MISSION OF SAN ANTONIO.

This mission is situated twelve leagues south of Soledad, on the border of an inland stream, upon which it has conferred its name. The buildings were inclosed in a square, twelve hundred feet on each side, and walled with adobes. Its lands were forty-eight leagues in circumference, including seven farms, with a convenient house and chapel attached to each. The stream was conducted in paved trenches twenty miles for purposes of irrigation: large crops rewarded the husbandry of the padres. In 1822 this mission owned 52,800 head of cattle, 1800 tame horses, 3000 mares, 500 yoke of working-oxen, 600 mules, 48,000 sheep, and 1000 swine. The climate here is cold in winter, and intensely hot in summer. This mission, on its secularization, fell into the hands of an administrator, who neglected its farms, drove off its cattle, and left its poor Indians to starve.

MISSION OF SAN MIGUEL.

This inland mission is situated sixteen leagues south of San Antonio, on a barren elevation; but the lands attached to it sweep a circuit of sixty leagues, and embrace some of the finest tracts for agriculture. Of the sethe Estella tract is one; its fertility is enough to make a New England plough jump out of its rocks; and a hundred emigrants will yet squat in its green bosom, and set the wild Indians and their war-whoop at defiance. In 1822 this mission owned 91,000 head of cattle, 1100 tame horses, 3000 mares, 2000 mules, 170 yoke of working-oxen, and 47,000 sheep. The mules were used in packing the products of the mission to Monterey, and bringing back drygoods, groceries, and the implements of husbandry. But now the Indian neophytes are gone, the padres have departed, and the old church only remains to interpret the past.
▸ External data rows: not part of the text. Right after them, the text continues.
Calculated properties

Task: estimate the DFT (PBE) result for a sheet of Sn3GeN2Br2.
Answer: mixing energy relative to isostructural Sn2NBr and Ge2NBr sheets 3.836 meV per atom

Q: What does DFT (PBE) give for a neutral N-site vacancy (site 6 of 6) in GaAl5N6 (No. 8) (36-site supercell)?
A: The total spin magnetic moment of the cell is 1 μB and the maximum local spin moment is 0.043 μB.

Task: estimate the r²SCAN+rVV10 result for Ni2SiGe (Pmc21).
Answer: density of states within about 0.2 eV of the Fermi energy 0.242 states/eV per atom

Q: What does rev-vdW-DF2 give for Ir2Pd (I4/mmm)?
A: The density of states within about 0.4 eV of the Fermi energy is 1.224 states/eV per atom.

Q: What does PBE+D3(BJ) give for tetragonal BiOI (No. 129)?
A: The formation enthalpy is -1.18 eV/atom.

Q: What does DFT (PBEsol) give for a neutral Ga-on-As antisite (next to 1 Al and 3 Ga) in Ga2AlAs3 (Cm) (30-atom cell)?
A: The mean radial displacement of the defect's first coordination shell (positive outward) is -0.006 angstrom and the largest displacement of a host atom is 0.048 angstrom.

Task: estimate the DFT (PBE) result for neutral antisite S on the Mo sublattice in NbMoS2Se2 (No. 156) (24-site supercell) (remark: doubtful).
Answer: density of states within about 0.4 eV of the Fermi energy 0.553 states/eV per atom

Task: estimate the optB88-vdW result for a two-dimensional (2D) nanosheet of 2H-SnS2 (1-layer slab).
Answer: ionization energy 6.85 eV
When SnS2 (P-3m1) is measured, the ionisation energy is 6.44 eV (single crystal, 300 K, slight surface contamination, possible band bending, XPS).

Task: estimate the DFT (PBEsol) result for the (100) facet of PtAuSn8 (No. 21) (6.4 Å thin film) (remark: doubtful: the cells may differ in a second way, such as a distortion that only some of them made, so their differences needn't come from the stated change).
Answer: density of states within about 0.2 eV of the Fermi energy 0.346 states/eV per atom

Q: What does DFT (PBEsol) give for As substituting for C (site 1 of 5) in SnSi4C5 (P3m1) (1 in 20)?
A: The computed occupied-unoccupied gap is 0.000 eV.

Task: estimate the DFT (PBEsol) result for a (11-20)-oriented slab of KBiS2 (~10 Å thick, outermost K replaced by Na).
Answer: computed bandgap 1.07 eV

Task: estimate the DFT (r2SCAN) result for MgZn3S3Se (No. 6) (remark: doubtful).
Answer: hole effective mass (harmonic mean over directions) 0.443 m₀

Simulation summary

r2SCAN on r2SCAN+rVV10 geometries run on amorphous SiO2 with a surface OH density of 4.1 nm⁻², surface O atom (bonded to H and Si, and to Al of the adsorbate; donating an H bond to O; 1.5 Å below the adsorbate-free surface's top heavy atom) beside intact adsorbed Al(NMe2)3, surface coverage 0.69 nm⁻² (remark: one small patch, and a learned potential made the glass; the surface is metastable, as it has a lower form; at best metastable, as a reacted form is lower) finished: net Bader charge of the oxygen atom in the ground state = -1.54 e, O Bader charge (core-hole state, incl. hole charge) = -0.94 e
1. amorphous ZrO2/amorphous Al2O3 heterostructure, Zr atom (bonded to 5 O at 1.97 to 2.29 Å; 2.1 Å from the defect's centre; 0.4 Å into the amorphous ZrO2 from the interface) at an O vacancy (charge 0; 0.3 Å into the amorphous Al2O3 from the interface) in a stack: HSE06 (remark: one small model of the interface) intrinsic-atomic-orbital (IAO) charge of Zr (ground state) 1.42 e
2. o-Hf0.5Zr0.5O2(100) on a-SiO2, Zr atom (bonded to 7 O at 2.04 to 2.25 Å; 6.3 Å into the orthorhombic Hf0.5Zr0.5O2 from the interface) in a stack: HSE06 (remark: one small model of the interface; the alloy is an ordered stand-in) intrinsic-atomic-orbital (IAO) charge of Zr (ground state) 1.61 e
3. (001)-oriented monoclinic ZrO2 on amorphous SiO2, Zr atom (bonded to 7 O at 2.07 to 2.35 Å; 6.3 Å into the monoclinic ZrO2 from the interface) in a stack: HSE06 (remark: one small model of the interface) intrinsic-atomic-orbital (IAO) charge of Zr (ground state) 1.60 e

Calculated properties

| crystal | space group | functional | remark | result |
|---|---|---|---|---|
| Al2Co2Ge | No. 164 | rMS-RPBEl | - | atomic volume 13.4 A^3/atom |
| AlAsGaSb | No. 156 | PBEsol | doubtful: two programs disagree under PBEsol | lattice thermal conductivity κ_L along c at 300 K 21.08 W/m-K |
| Lu2O12WY4 | No. 2 | PET-OMAD-S (machine-learned potential) | - | atomic volume 13.2 A^3/atom |
| Nb6VZn | I4/mmm | PET-OMat-S (machine-learned potential) | without LO-TO splitting | maximum zone-center phonon frequency (no LO-TO splitting) 226 cm-1 |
Calculated properties

We ran r2SCAN+U on Ru2VO5 in I4_1/amd and found that its magnetization M is 0.12 μB/atom.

r2SCAN meta-GGA run on Ca2ZnGa3Al4 [P-4m2], Sn substituting for Ga (4-fold site), 1 in 12 finished: lattice constant a = 4.278 Å, lattice constant c = 10.94 Å, mean distance from the doped site to its 4 nearest neighbours = 2.700 Å, change in volume per atom = 1.376 %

Simulation summary

DFT (PBEsol) predicts that hexagonal intermetallic Ir₇Pd₂ (P-62m) (in the unit cell of Ni₇Pd₂) has a compression modulus of 844 GPa. CAM-B3LYP gives tetragonal cesium silver oxide (CsAgO) (I4/mmm) a compression modulus of 24 GPa. DFT (PBEsol) gives orthorhombic intermetallic TiTaNi₂Al₄ (Pmm2) a compression modulus of 147 GPa. rVV10 predicts that rhombohedral niobium sulfide (NbS₂) (R-3m) has a compression modulus of 46 GPa. As measured, NbS2 (phase not stated) has a bulk modulus of 57 GPa. GFN1-xTB (tight binding) predicts that orthorhombic gallium aluminum nitride (Ga₅AlN₆) (Pmm2) has a compression modulus of 98 GPa. Stillinger-Weber (force field) gives rhombohedral ordered CdS₀.₂₅Te₀.₇₅ (R3m) a compression modulus of 47 GPa. EAM (force field) predicts that trigonal intermetallic Fe₂Co₃Pt (P-3m1) has a compression modulus of 232 GPa. MACE-MPA-0 (machine-learned potential) gives rhombohedral aluminum vanadium chromium nitride (Al₂VCr₂N₅) (R3m) a compression modulus of 186 GPa. MACE-MPA-0 (machine-learned potential) gives VCu3 (P63/mmc) (remark: not the ground state) a compression modulus of 131 GPa. MACE-MPA-0 (machine-learned potential) gives rhombohedral intermetallic Ba₂Cu₃ (R-3m) a compression modulus of 26 GPa. SevenNet-l3i5 (machine-learned potential) predicts that hexagonal intermetallic Y₃FeMg₅ (P-62m) (remark: not the ground state; doubtful: it relaxed to a cell whose proportions differ from the given one's by over 8%) has a compression modulus of 46 GPa. MACE-MPA-0 (machine-learned potential) predicts that CdZn7Te8 (P3m1) has a compression modulus of 45 GPa.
MnN2Pd in I-42d, -2.4% uniaxial strain along [100] / r2SCAN / volume: 11.1 Å³/atom
VGaGe in P3112 / PET-OMat-S (machine-learned potential) / volume: 15.0 Å³/atom
alpha-nitrogen (N) / PET-OMat-S+D3(BJ) (machine-learned potential) / volume: 20.7 Å³/atom
Li4OS5Sn2 in Cm / PBEsol / volume: 19.5 Å³/atom
PoTi in P63/mmc / PET-MAD-S 1.6 (machine-learned potential) / volume: 24.0 Å³/atom; vs experimental value: volume 22.66 Å³/atom (diffraction)
Cd7S2Se2Te3 in C2/m / r2SCAN / volume: 24.5 Å³/atom
barium iron tantalate in P4/mmm, -0.8% biaxial strain in the (001) plane / PBEsol (remark: not the ground state) / volume: 13.0 Å³/atom
LiRhSe2 in P-3m1, at 4 GPa / SCAN+rVV10 / volume: 16.7 Å³/atom
CaMgO8Y2 in Cm / MACE-MPA-0 (machine-learned potential) / volume: 13.6 Å³/atom
RhTeZn in F-43m, -2.4% biaxial strain in the (110) plane / r2SCAN / volume: 18.9 Å³/atom
FeMn in R-3m / PBEsol (remark: not the ground state; doubtful) / volume: 10.2 Å³/atom
AsNbSn in P4/nmm / vdW-DF3-opt1 / volume: 19.7 Å³/atom
Cu3In2Ge in Amm2 / PBEsol / volume: 16.2 Å³/atom
kesterite copper zinc tin sulfide / r2SCAN / volume: 19.8 Å³/atom; vs experimental value: volume 20.02 Å³/atom (293 K, diffraction)
Ca5Cd in C2/m / r2SCAN+SOC / volume: 38.1 Å³/atom
Ba2MgP2 in Cmc21 / r2SCAN / volume: 30.6 Å³/atom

Calculated properties

Within r2SCAN, the Pd<sub>2</sub>SnSe<sub>3</sub>(0001) surface in #164 (5.0 Å thin film) is found to have a specific surface energy of 0.37 J/m^2.
Within r2SCAN, C substituting for P in BaGaP2O8 in C2/m (1 in 8) is found to have a ΔE<sub>sub</sub> of 6.83 eV.
Mo substituting for Bi in Ta3Bi2S6 in P63/mcm (1 in 8) was studied in r2SCAN (remark: doubtful: two programs disagree under PBEsol), where its density of states within about 0.4 eV of the Fermi energy equals 0.366 states/eV per atom, its total spin moment per cell equals 2.713 μ_B and its highest spin moment of any atom equals 2.931 μ_B.
A Cd-on-Cu substitution in CuHgF<sub>5</sub> in #12 (1 of 4 replaced) was studied in optPBE-vdW, where its theoretical maximum gap around the Fermi energy equals 1.403 eV and its theoretical energy gap between occupied and unoccupied states equals 0.000 eV.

DFT results

When a (010)-oriented freestanding β-Ga₂O₃ (C2/m) film 10 cation layers thick (2 O removed from each face of the 69 Å² slab cell with 2 F added for each one, indexed using cell edges of 12.2, 3.0 and 5.8 Å) is calculated with r²SCAN+rVV10 (remark: not checked against measurements), the layer-averaged bond length for cation layer 7 (layer 1 at the face with the higher vacuum level) is 1.929 angstrom, the layer-averaged bond length for cation layer 8 (layer 1 at the face with the higher vacuum level) is 1.925 angstrom, the layer-averaged bond length for cation layer 9 (layer 1 at the face with the higher vacuum level) is 1.935 angstrom and the layer-averaged bond length for cation layer 10 (layer 1 at the face with the higher vacuum level) is 1.892 angstrom. We ran DFT (r2SCAN) on an O atom (bonded to 2 In and 1 Ga; 3.85 Å from the defect) at an O vacancy (charge +2; the missing O was bonded to 1 In and 2 Ga; nearest metals Ga at 2.1 Å, In at 2.3 Å, Ga at 2.8 Å, In at 3.4 Å and Ga at 3.4 Å) in amorphous ternary oxide containing indium and gallium in a mole ratio of 3 to 1 (remark: such values missed their lab check; a learned potential made the glass; includes a lasting rearrangement of the glass) and found that its ¹⁷O quadrupolar coupling constant C_Q is 5.17 MHz and its asymmetry parameter η of the electric field gradient tensor is 0.49.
First-principles data

| Formula | Space group | System | Method | Result | observed |
|---|---|---|---|---|---|
| SnCuLu | P63mc, no. 186 | - | PBEsol | cell length a 4.428 angstrom; c lattice constant 7.013 angstrom; ρ 9.965 g cm⁻³; mean NN distance 2.706 angstrom | a = 4.464, c = 7.09 Å (powder and single-crystal XRD) |
| HfO2 | P42/nmc | +3% uniaxial strain along [001] | PBEsol | cell length a 3.541 angstrom; c lattice constant 5.285 angstrom; ρ 10.55 g cm⁻³; mean NN distance 2.046 angstrom; shortest Hf–neighbor distance in the first coordination shell 2.046 angstrom; maximum distance from Hf to its first-shell neighbors 2.046 angstrom | unstrained HfO2 (phase not stated): density = 10.2 g/cm³ |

CuInO3 (R3m), (11-20) surface, 6.8 Å film
functional: r²SCAN+D4
electron affinity: 5.59 eV

AlBNP (11-20) surface (P3m1, #156), 9.5 Å thick layer
functional: LDA
electron affinity: 3.63 eV

ZrTiI4, 2D sheet
functional: HSE06
electron affinity: 3.87 eV

GaTeSiAs (P3m1, #156), 2D sheet, 2-layer slab
functional: vdW-DF-C09
remark: doubtful
electron affinity: 4.48 eV

barium titanate (001) surface (P21/m, #11), 12.6 Å thick layer
functional: vdW-DF2
electron affinity: 2.12 eV
experiment: BaTiO3 (P4mm): electron affinity 3.82 eV

CdInSbS (11-20) surface (R3m, #160), 11.0 Å thick layer
functional: r²SCAN+SOC
electron affinity: 3.96 eV

silicon monosulfide (Cmc21, #36), 2D sheet, 4-layer slab
functional: HSE06+D3
electron affinity: 4.47 eV

ScBN2 (11-20) surface (P3m1, #156), 4.6 Å thick layer
functional: HSE06
electron affinity: 1.51 eV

DFT results

GaAl2N3 (Imm2), +1% biaxial strain parallel to (001) by GGA-PBEsol (remark: without LO-TO splitting) → highest phonon wavenumber at q = 0 (without LO–TO splitting) 707 cm-1
15R-ZnS (R3m), -0.8% biaxial strain in the (0001) plane by GGA-PBEsol (remark: without LO-TO splitting) → highest phonon wavenumber at q = 0 (without LO–TO splitting) 342 cm-1; vs experiment: unstrained ZnS (F-43m): highest zone-centre phonon 277.5 cm⁻¹ (16 K, Raman scattering)
YNbO4 (I41/amd) by GGA-PBEsol (remark: without LO-TO splitting) → highest phonon wavenumber at q = 0 (without LO–TO splitting) 898 cm-1; vs experiment: YNbO4 (M fergusonite (monoclinic), C2/c): highest zone-centre phonon 832 cm⁻¹ (Raman-active modes only, Raman spectroscopy)
zinc-blende BeSe (F-43m), P = 10 GPa by r²SCAN (remark: without LO-TO splitting) → highest phonon wavenumber at q = 0 (without LO–TO splitting) 572 cm-1; vs experiment: BeSe (F-43m): highest zone-centre phonon 501 cm⁻¹ (film, Raman scattering)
At the r2SCAN+rVV10 level, BaSrAg (I4mm) shows a near-Fermi-level density of states (DOS, window half-width ≈ 0.2 eV) of 0.995 states/eV per atom.
According to GGA-PBEsol, CuP₃Si₂ (Imm2, No. 44) has a Hill-averaged shear modulus G_H of 56.07 GPa, an isotropic Young's modulus in the Voigt–Reuss–Hill (VRH) scheme of 142.8 GPa, a Voigt-Reuss-Hill Poisson ratio ν_VRH of 0.273, a speed of sound (longitudinal, polycrystalline) of 7.348 km s⁻¹, an aggregate shear-wave velocity V_S of 4.107 km s⁻¹ and a Debye temperature derived from elastic moduli of 522.3 K.
At the PET-OMat-S (machine-learned potential) level, CdGaSbSe (R3m, No. 160) shows a lowest optical phonon frequency at Γ (imaginary shown as negative) of 36.75 1/cm.
According to DD-PBE0, MoTe₂ (P6̄m2, No. 187) has a calculated VBM–CBM gap of 1.37 eV. Experiment gives MoTe2 (phase not stated) a band gap of 1.0 eV (approximate).
At the MS-B86bl level, ordered AlP₀.₈As₀.₂ (I4̄m2, No. 119) shows an E_form of -0.65 eV/atom.
According to GGA-PBEsol, C15 Cr₂Ti (+1% uniaxial strain along [111], other dimensions held) (remark: without LO-TO splitting) has an ω_max(Γ) of 416 1/cm.
According to PET-OMat-S (machine-learned potential), Sn₂Zn (Fm3̄m, No. 225) has a Hill-averaged shear modulus G_H of 10.45 GPa, an isotropic Young's modulus in the Voigt–Reuss–Hill (VRH) scheme of 29.29 GPa, an elastic constant C11 of 85.59 GPa, an elastic constant C12 of 32.02 GPa, an elastic constant C44 of 4.88 GPa and a Voigt-Reuss-Hill Poisson ratio ν_VRH of 0.402.
At the PET-OMat-S (machine-learned potential) level, CdIn₂S₄ (I4/m, No. 87) shows an E_form of -0.52 eV/atom.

First-principles data

formula & symmetry & method & Im ε$_{inter}$ at ħω = 3 eV & Im ε$_{inter}$ at ħω = 5 eV \\
\hline
ZrPd$_4$Zn$_2$In & P4/mmm, No. 123 & r2SCAN meta-GGA & 16 & 7.6 \\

Calculated properties

We ran HISS on oxygen vacancy near the a-ZrO2/a-Al2O3 interface (within a-ZrO2, 5.4 Å beyond interface 1, first shell of 3 Zr) (remark: one site in one model; a lower structure may be missing; the same calculation in HSE06 missed its lab check) and found that its +2/0 trap level above the valence band edge of amorphous ZrO2 is 4.72 eV.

MISSION OF SAN LUIS OBISPO.

This mission stands fourteen leagues southeast of San Miguel, and within three of the coast. It has always been considered one of the richest missions in California. The presiding priest, Luis Martinez, was a man of comprehensive purpose and indomitable force. His mission grant covered an immense tract of the richest lands on the seaboard. Every mountain stream was made to subserve the purposes of irrigation. He planted the cotton-tree, the lime, and a grove of olives, which still shower their abundant harvests on the tables of the Californians. He built a launch that run to Santa Barbara, trained his Indians to kill the otter, and often received thirty and forty skins a week from his children of the bow. His storehouse at Santa Margarita, with its high adobe walls, was one hundred and ninety feet long, and well stowed with grain. His table was loaded with the choicest game and richest wines; his apartments for guests might have served the hospitable intentions of a prince. He had 87,000 head of grown cattle, 2000 tame horses, 3500 mares, 3700 mules, eight sheep-farms, averaging 9000 sheep to each farm, and the broad Tulare valley, in which his Indians could capture any number of wild horses. The mayordomo of this mission in 1827, scattered on the ground, without having first ploughed it, 120 bushels of wheat, and then scratched it in with things called harrows, and harvested from the same over 7000 bushels. This was a lazy experiment, but shows what the land may yield when activity shall take the place of indolence. Father Martinez returned to Spain, taking with him $100,000 as the fruits of his mission enterprise. On the secularization of the mission in 1834, the property fell a prey to state exigency, and private rapacity A gloomy wreck of grandeur only remains.

MISSION OF LA PURISIMA.

This mission is located eighteen leagues south of San Luis, at the base of a mountain spur, in the coast range; its lands covered about thirteen hundred square miles, and were at one time so filled with wild cattle, the presiding priest granted permits to any person who desired to kill them for their hides and tallow, the meat being thrown away. Thousands in this shape fell under the lasso and knife, and still the mission numbered in 1830 over 40,000 head of cattle sufficiently domesticated to be corralled, 300 yoke of working-oxen, 2600 tame horses, 4000 mares, 30,000 sheep, and 5000 swine, which were raised for their lard—no one eating the meat. The horses on this mission were celebrated for their beauty and speed; they performed feats under the saddle worthy of the most brilliant page in the register of the turf. But now the steed and his rider are gone, and the willow sighs over the mouldering ruin.

MISSION OF SANTA INEZ.

This mission is seven leagues to the southward of La Purisima, and thirteen north of Santa Barbara. Its lands were more circumscribed than those of other missions; still it had vast herds of cattle and sheep, and its horses vied in beauty and strength with those of its sister missions. Its property, in 1823, was valued at $800,000. A portion of its lands remain unalienated, and must be held for the benefit of its Indian neophytes, or accrue to the public domain. The last government decree left the whole in the hands of an administrator, who thought more of his own revenues than the claims of the poor Indians whom law had betrayed.